Our last post on the curious behavior of the AAPL stock price was a little over three weeks ago, and since it is now (approximately) two months since Apple's last quarterly report, and since some "forward looking statements" were made in the last report, AND since in the intervening period Apple has


  • Announced the new iPad
  • Sold a bunch of them
  • Announced a dividend (for the first time since 1995) and a stock buyback.
Curiously, the stock price (at this point the run-up has been sufficient to mandate using a log plot) has been increasing almost mechanically log-linearly:


For those who care about such things, the (annualized) Sharpe ratio of an investment in Apple over this period is very close to 9(!)

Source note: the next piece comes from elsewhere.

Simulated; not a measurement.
{"formula": "PmPuBr5", "space_group": "P2_1/m", "property": "relaxed structure and formation energy", "method": {"name": "r²SCAN+rVV10", "program": "our DFT code", "known_error": "On compounds of Pa to Cm in our tests, with or without rVV10, it missed over 50 measured formation enthalpies by 0.07 to 0.08 eV per atom and 147 volumes by 2.2% on average."}, "notes": ["A learned potential took the relaxation's first steps, and DFT finished it. No distortion of lower symmetry was looked for, except any that an order of spins or orbitals brings, so the crystal may be unstable against one.", "The hull is built from a list of measured and predicted phases of these elements, in the same method. Most of those were relaxed by a learned potential and then loosely by DFT, which in a few left the potential's cell as it was.", "The density takes Pm's mass number as 145.", "The density takes Pu's mass number as 244.", "A label such as Br1 counts that element's sites, in the structure's order.", "Our list of phases has no other structure of this formula, so none was compared.", "Pm is calculated as trivalent, with its 4f electrons held in the core, so their moment and levels are left out. Its PAW file is pslibrary's, regenerated with an added f projector that was set by agreement with VASP.", "Holding 4f in the core leaves false steps in formation energy from one lanthanide to the next. The energy above the hull mostly cancels these steps. A frozen 4f shell overstates the lanthanides' contraction. In our r²SCAN tests against measured cells, insulators' volumes were typically 2% too large with Pr or Nd and 1 to 2% too small with Dy to Tm, against 0.5% too large with Y, La or Lu.", "A partly filled 5f shell has several states in r²SCAN, and a calculation can end in one that is up to 0.1 eV per atom above the lowest, with another gap and another ranking of the magnetic orders.", "The moments on plutonium are the spins alone, without the orbital moment, which opposes the spin and is usually as large or larger. The real moments on plutonium, and their order, may be quite different, or they may vanish. With five 5f electrons plutonium's real moment is about 1 μB at most, and with six it is zero, so a larger spin here doesn't mean a larger real moment.", "The formation energy isn't corrected for spin–orbit coupling.", "r²SCAN+rVV10 can choose the wrong magnetic order, or give one to a crystal that really has none."], "values": {"formation_energy_eV_per_atom": -2.024, "energy_above_hull_meV_per_atom": 0, "band_gap_eV": 0.13, "gap_is_direct": false, "least_direct_gap_eV": 0.16, "density_g_per_cm3": 6.1, "volume_Å3_per_atom": 30.68, "magnetic_order_without_4f_moments": "ferromagnetic", "kind_of_order_is_decided_in_this_method": true, "net_moment_without_4f_moments_μB_per_formula_unit": 6.0, "dimensions_of_bonding": 3, "is_polar": false, "nearest_neighbours_Å": {"Pm–Br": 2.91, "Pu–Br": 2.99}, "neighbours": {"Pm": "7 Br at 2.91 to 3.10 Å", "Pu": "8 Br (7 at 2.99 to 3.08 and 1 at 3.52 Å)", "Br1": "2 Pm at 2.91 Å (90° apart) and 1 Pu at 3.52 Å", "Br2 and Br3": "1 Pm at 2.92 to 2.94 Å and 2 Pu at 3.04 to 3.06 Å", "Br4": "3 Pu (2 at 2.99 and 1 at 3.08 Å)", "Br5": "3 Pm (2 at 2.96 and 1 at 3.10 Å)"}, "lowest_mixture_of_other_formulas": [{"formula": "Pu3Br7", "space_group": "P6_3mc", "share_of_atoms": 0.476, "formation_energy_eV_per_atom": -1.907, "structure_is_from": "Alexandria"}, {"formula": "Pm2Br5", "space_group": "P2_1/m", "share_of_atoms": 0.333, "formation_energy_eV_per_atom": -2.1, "structure_is_by_analogy": true}, {"formula": "PmBr3", "space_group": "Cmcm", "share_of_atoms": 0.191, "formation_energy_eV_per_atom": -2.172, "structure_is_by_analogy": true}], "energy_above_that_mixture_meV_per_atom": -2}, "structure": {"cell": {"a": 7.797, "b": 4.13, "c": 13.341, "beta": 88.87}, "sites": [["Pm", "2e", 0.077, 0.25, 0.1571], ["Pu", "2e", 0.5692, 0.25, 0.6562], ["Br", "2e", 0.1644, 0.25, 0.7787], ["Br", "2e", 0.1449, 0.25, 0.3727], ["Br", "2e", 0.4499, 0.25, 0.1764], ["Br", "2e", 0.6625, 0.25, 0.4311], ["Br", "2e", 0.8084, 0.25, 0.9888]], "relaxed_in": "r²SCAN+rVV10", "before_relaxation": {"source": "a calculated one from the Alexandria database", "space_group": "P2_1/m", "cell": {"a": 8.47, "b": 4.124, "c": 13.829, "beta": 93.71}, "sites": [["Pm", "2e", 0.0812, 0.25, 0.1555], ["Pu", "2e", 0.5888, 0.25, 0.6427], ["Br", "2e", 0.136, 0.25, 0.79], ["Br", "2e", 0.1501, 0.25, 0.3688], ["Br", "2e", 0.4297, 0.25, 0.1932], ["Br", "2e", 0.6486, 0.25, 0.4293], ["Br", "2e", 0.8179, 0.25, 0.9828]]}}, "notes_on_the_results": {"notes": ["Through its 7 Br, Pm shares edges with 4 Pm and 2 Pu, and corners with 2 Pu. Through its 8 Br, Pu shares faces with 2 Pu, edges with 2 Pm and 2 Pu, and corners with 2 Pm.", "The crystal's strongest bonds, judged by their lengths, formed layers before its relaxation, and now form a three-dimensional network. A bond that joins them, Pu–Br, has shortened from 4.46 to 3.52 Å.", "The formation energy is relative to double hcp Pm, distorted δ-Pu (not its usual form, antiferromagnetic in r²SCAN+rVV10, unlike the real metal) and solid Br₂.", "Promethium and plutonium have no stable isotopes, so this crystal is radioactive.", "The band gap is indirect, from the zone-boundary point k = (0.5, 0, 0.5) to a point near k = (0.3, 0, 0). At their nearest, the two edges' k-points lie 0.28 Å⁻¹ apart. Both edges of the gap belong to the majority spin. The least direct gap within one spin lies at the zone-boundary point k = (0.5, 0, 0). r²SCAN puts the filled 5f levels of plutonium too high and the empty ones too low, so the real gap may be much wider than r²SCAN's, as it was by 1.5 to 2 eV in our tests of three dioxides. Spin–orbit coupling, which is left out, splits the 5f bands of plutonium, and may change the band gap markedly. Here k is in the reciprocal axes of the conventional cell.", "In VASP's r²SCAN, any gap with spin–orbit coupling is at most 0.05 eV. That doesn't show what the gap in our DFT code's r²SCAN+rVV10 would be with the coupling."]}, "run_times": {"relaxation_and_ground_state": ["The learned potential PET-OMat, first guess at the structure, which DFT may not use (14 atoms): 13 s on 4 vCPUs (AMD EPYC).", "Our DFT code, r²SCAN+rVV10 single point (14 atoms, 24 k-points, spin-polarised): 71 s on 4 vCPUs (AMD EPYC).", "Our DFT code, r²SCAN+rVV10 single point, 25 runs (spin-polarised): from 15 s (14 atoms, 30 k-points, light settings) to 5.4 min (28 atoms, 18 k-points, light settings) on 16 vCPUs (AMD EPYC), summing to 31 min.", "Our DFT code, r²SCAN+rVV10 relaxation, 6 runs (spin-polarised): from 65 s (14 atoms, 100 k-points, 2 steps) to 7.9 min (56 atoms, 54 k-points, 2 steps) on 16 vCPUs (AMD EPYC), summing to 19 min.", "Our DFT code, r²SCAN+rVV10 single point with band energies, 2 runs (14 atoms, 216 k-points, spin-polarised): 63 s (bands at 25 k-points) and 77 s (bands at 118 k-points) on 16 vCPUs (AMD EPYC)."]}}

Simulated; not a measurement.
{"formula": "BaHgSe2", "space_group": "Pmc2_1", "property": "an insulator's quasiparticle gap, with spin–orbit coupling", "method": {"name": "G₀W₀ with spin–orbit coupling, starting from the crystal as relaxed in r²SCAN+rVV10", "program": "dft", "run_in": "G₀W₀ with spin–orbit coupling", "as_run": ["G₀W₀ from r²SCAN, by the DFT code, on the structure that r²SCAN+rVV10 relaxed in the DFT code, with the screening's full dependence on frequency and without phonons. Each band edge is then moved as spin–orbit coupling moves it in r²SCAN."], "by_quantity": ["band gap, least direct gap: G₀W₀ from r²SCAN, plus r²SCAN's shift by spin–orbit coupling"], "in_general": "One step of many-body perturbation theory corrects the band edges, usually r²SCAN's. With elements beyond Ni, each then moves as spin–orbit coupling moves it in r²SCAN. Excitons and phonons are left out. On 23 heavy-atom crystals it missed measured gaps by 0.2 eV on average and 0.9 at worst, mostly too wide. Beyond those, CsF's was 0.8 too narrow. Copper's filled d levels make gaps about 1 eV too narrow, probably partly because our basis is incomplete. The DFT code calculates the quasiparticle levels, and r²SCAN's with and without the coupling. Our own scripts extrapolate the first in plane waves and k-points, interpolate them onto the crystal's denser bands, and add the coupling's effect.", "caveats": ["No parameter was fitted to measurement, but r²SCAN is G₀W₀'s usual start here because it came nearest to measured gaps in tests, which may have included this crystal."]}, "notes": ["G₀W₀ from r²SCAN, by the DFT code, on the structure that r²SCAN+rVV10 relaxed in the DFT code, with the screening's full dependence on frequency and without phonons. Each band edge is then moved as spin–orbit coupling moves it in r²SCAN."], "caution": "Some of these results are doubtful; see the notes after them.", "structure": {"cell": {"a": 4.374, "b": 14.906, "c": 7.608}, "sites": [["Ba", "2a", 0, 0.1012, 0], ["Ba", "2a", 0, 0.3916, 0.3201], ["Hg", "2b", 0.5, 0.1433, 0.5066], ["Hg", "2b", 0.5, 0.3515, 0.8395], ["Se", "2a", 0, 0.2263, 0.621], ["Se", "2b", 0.5, 0.0164, 0.2755], ["Se", "2b", 0.5, 0.2603, 0.1116], ["Se", "2b", 0.5, 0.4701, 0.6113]], "relaxed_in": "r²SCAN+rVV10", "starting_structure": "a measured one from the Crystallography Open Database"}, "values": {"band_gap_by_G₀W₀_plus_r²SCAN's_shift_by_spin–orbit_coupling_in_eV": 1.79, "least_direct_gap_by_G₀W₀_plus_r²SCAN's_shift_by_spin–orbit_coupling_in_eV": 1.84, "excess_of_the_least_direct_gap_over_the_band_gap_by_G₀W₀_plus_r²SCAN's_shift_by_spin–orbit_coupling_in_eV": 0.05}, "notes_on_the_results": {"notes": ["Band gap in G₀W₀, with spin–orbit coupling: 1.79 eV, indirect, from a point near k = (0.06, 0, 0) to the zone-boundary point k = (0, 0.5, 0). At their nearest, the two edges' k-points lie 0.23 Å⁻¹ apart. The least direct gap is 1.84 eV, at the zone-boundary point k = (0, 0.5, 0). Here k is in the reciprocal axes of the conventional cell. Without the coupling the band gap is 1.87 eV. The steps and the error that follow are of that gap.", "In r²SCAN without rVV10, G₀W₀'s two edge states lie 1.18 eV apart. With bare exact exchange in place of r²SCAN's exchange and correlation they would lie 6.1 eV apart, so screening takes back 4.2 eV. The quasiparticles' weights Z are 0.76 at the top and 0.78 at the bottom.", "Convergence: 18 k-points, with the screening and the empty bands cut off at 100 eV, give an unconverged 1.86 eV. Extrapolating the mesh, from 6 and 18 points, changes that by 0.00 eV. Extrapolating the basis, by runs with harder PAW files and cutoffs of up to 260 eV on a coarser mesh, and by a remainder that is fitted to higher cutoffs in small cells, changes it by +0.02 eV. An edge lies between the mesh's points, where the correction is interpolated. The numerical error is about ±0.07 eV, mostly from the basis."], "on_the_method": {"caveats": ["An edge lies between the mesh's points, where the correction is interpolated. The numerical error is about ±0.07 eV, mostly from the basis."], "uncertainty_of_the_calculation": {"band gap": "0.07 eV"}}}, "run_times": {"this_calculation": ["G₀W₀@r²SCAN quasiparticle energies with their ground state, 3 runs (16 atoms): from 33 s (2 k-points, 1,251 bands, 100 eV screening cutoff) to 3.4 min (6 k-points, 1,251 bands, 100 eV screening cutoff) on 4 vCPUs, summing to 5.1 min.", "G₀W₀@r²SCAN quasiparticle energies with their ground state, 2 runs (16 atoms): 62 s (2 k-points, 2,512 bands, 165 eV screening cutoff) and 2.8 min (18 k-points, 1,251 bands, 100 eV screening cutoff) on 16 vCPUs (Intel Xeon).", "G₀W₀@r²SCAN quasiparticle energies with their ground state (16 atoms, 2 k-points, 4,847 bands, 260 eV screening cutoff): 55 s on 60 vCPUs (AMD EPYC).", "r²SCAN+rVV10 single point with band energies, 2 runs (16 atoms, 24 k-points): 15 s (bands at 2 k-points) and 18 s (bands at 7 k-points) on 4 vCPUs (AMD EPYC).", "r²SCAN single point, 2 runs (16 atoms): 19 s (24 k-points) and 53 s (80 k-points) on 4 vCPUs (AMD EPYC).", "r²SCAN single point with band energies (16 atoms, 24 k-points, bands at 44 k-points): 22 s on 16 vCPUs (Intel Xeon).", "r²SCAN single point with band energies, 3 runs (16 atoms, 24 k-points): from 17 s (bands at 2 k-points) to 26 s (bands at 8 k-points) on 4 vCPUs (AMD EPYC), summing to 65 s.", "r²SCAN+SOC single point with band energies (16 atoms, 24 k-points, with a search for the band edges over many further k-points): 49 s on 16 vCPUs (Intel Xeon).", "Together these used 2.8 vCPU-hours."]}}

What to make of this? Apparently the process of gigantic mutual funds loading up on AAPL is continuing, and its speed depends in part on the decision-making speed of the appropriate committee, and partly by the reluctance of said committees to move the market to much, so that the buy orders to their brokers are spread over weeks (of course, we all know that the market is efficient, trends do not exist, and you can only hurt yourself by acting quickly. Why, you might pull something...)

Saturday, March 3, 2012

A brief update on gold

There have been considerable conniptions, consternation, wailing, and gnashing of teeth over the price of gold in recent times. Here is a quick look at reality. Below is the graph of the natural logarithm of the price of gold (measured by its proxy GLD) from its inceptions in 2004 to present day:

You will note that the graph hugs its trend line very closely, and has not really deviated much from its appointed rounds. You do see a wiggle at the very end, but a quick check will reveal that over the entire history, GLD has been gaining 7.2 basis points a day on average, with standard deviation of 13.5 basis points a day (so Sharpe ratio of 0.85), while over the last twelve months, the average return has been 6.8 basis points a day, with standard deviation of 13.4 basis points, for Sharpe ratio of 0.81, so yes, the risk adjusted returns have dropped, but not hugely. Notice also that the graph (at least in the date range shown) shows no indications of a bubble (you can see a mini-bubble in early 2008, followed by the mini-crash in late 2008 -- presumably the mini-bubble was caused by the contemporaneous, and much more substantial,  oil price spike, while the crash was caused by the general panic of the crash of 2008, but not again that the crash was much more mild than the crash in the oil prices (factor of six, peak to trough), and the stock market (close to a factor of two).

Efficient markets?

On January 24 2012, Apple came out with its quarterly data, which completely obliterated analysts projections. AAPL was trading at a P/E multiple of around 12 at the time (already quite low for a company with Apple's growth). Following the earnings report, we saw the following price movement (presumably not over, unless Apple really screws up the iPad 3 badly):

In other words, after a relatively modest 4% jump on the day following the earnings announcement, the stock has been going up linearly. No significant news has come out since the earnings report (there have been reports of the coming iPad 3 for several months, and since, in the post-Steve Jobs era, Apple secrecy is not what it used to be, the rumors have been detailed and consistent. Much has been said of the considerable Apple cash hoard, but that, again, is not news. The question is: since all the relevant information has been available for over a month, why such a slow reaction time, which flies in the face of the efficient markets hypothesis. The only explanation I can come up with is that Apple is large enough that to significantly move the price, very large pension funds and mutual funds have to decide to buy, and whatever these guys are, quick on the uptake is not it. The morals of the story seem to be: not all opportunity lies in $10 cap micro stocks, and those of us with money in (for example) TIAA-CREF should be very sad.